WHAT IS NEEDED –
Print the data that follows exactly as it stands, from its first line through the line containing "The starting structure", and stop there.

MATERIALS PROVIDED –
Magnetic moments of Er3V9Pd2 (Immm)

The starting structure is that of Dy3Pd2Ga9 (Immm), with Dy replaced by Er, and Ga replaced by V.

VASP relaxed the atoms and the lattice in PBE, with PBE PAW potentials (V_pv, Pd, Er_3), a 520 eV cutoff, Gaussian smearing of 0.1 eV and 6×3×2 k-points along the computed cell's own vectors. The spins are collinear and spin–orbit coupling is left out, so no moment has an orbital part. An atom's moment is the part within a sphere round it, so the atoms' moments needn't add up to the cell's. In a test, such moments on V to Ni lay typically 0.2 to 0.4 μB from measured ordered moments. In a test, a search of spin orders like the one below ended with antiparallel spins for three in four known antiferromagnets, and with parallel ones for seven in eight ferromagnets.

Computing times, on virtual CPUs of a shared Intel Xeon server
Method | k-points | Work | Runs | Total CPU time
PBE (VASP) | 6×3×2 | 1 cell of 28 atoms, relaxed | 15 | 64 h
A total includes any relaxation, mostly from another method's geometry, and further runs for band edges, spin states, other properties or references, whose cells and meshes can differ.

The 4f electrons of Er are frozen in the core, as in Er³⁺, so no computed moment includes theirs. By Hund's rules the free ion has 9 μB, from spin and orbit together, and a crystal's field can lower that. The PBE formation energy is against the pure elements, each relaxed by the same method, and has no fitted corrections. In a test on known compounds, such values lay typically 0.05 eV per atom from measured enthalpies, and over 0.18 in one case of ten.

Property | Method and value
Net spin moment of the 28-atom cell, without the 4f electrons of Er | PBE gives 0.00 μB
Formation energy | PBE gives 0.193 eV/atom
Volume | PBE gives 17.55 Å³ per atom

In PBE the state given has antiparallel spins that cancel, and no gap or one of under 0.1 eV. Its spins started with sizes of 2.5 μB on some of the V. The cell was doubled to hold this order. The crystal was first relaxed from a start with parallel spins, and two other patterns of signs were then tried at that geometry. The lower lay 14 meV per atom of V below the first state, so it was relaxed in its turn and is the one given. The first had antiparallel spins that don't cancel, with a net moment of 8.21 μB for this cell. An order that wasn't tried may lie lower. The relaxation kept the symmetry of the atoms and their starting spins. Any distortions of under 0.02 Å were then averaged out.

As the formation energy is positive, the crystal is unstable against its elements in this method.

The crystal is orthorhombic (Immm). Its 28-atom cell in fractional coordinates:
a, b, c = 4.437, 8.974, 12.34 Å; α, β, γ = 90°, 90°, 90°
V 0 0.2867 0.6597
V 0 0.7133 0.3403
V 0 0.7133 0.6597
V 0 0.2867 0.3403
V 0.5 0.8569 0.3592
V 0.5 0.1431 0.6408
V 0.5 0.1431 0.3592
V 0.5 0.8569 0.6408
V 0.5 0 0
V 0.5 0.7867 0.1597
V 0.5 0.2133 0.8403
V 0.5 0.2133 0.1597
V 0.5 0.7867 0.8403
V 0 0.3569 0.8592
V 0 0.6431 0.1408
V 0 0.6431 0.8592
V 0 0.3569 0.1408
V 0 0.5 0.5
Pd 0.5 0.663 0.5
Pd 0.5 0.337 0.5
Pd 0 0.163 0
Pd 0 0.837 0
Er 0 0 0.5
Er 0 0 0.7874
Er 0 0 0.2126
Er 0.5 0.5 0
Er 0.5 0.5 0.2874
Er 0.5 0.5 0.7126

Spin moments in μB, without the 4f electrons of Er, in the same order of atoms:
PBE: 1.39 1.39 1.39 1.39 −0.65 −0.65 −0.65 −0.65 1.35 −1.39 −1.39 −1.39 −1.39 0.65 0.65 0.65 0.65 −1.35 0.02 0.02 −0.02 −0.02 0.01 −0.02 −0.02 −0.01 0.02 0.02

REPLY TO THE TASK –
Magnetic moments of Er3V9Pd2 (Immm)

The starting structure is that of Dy3Pd2Ga9 (Immm), with Dy replaced by Er, and Ga replaced by V.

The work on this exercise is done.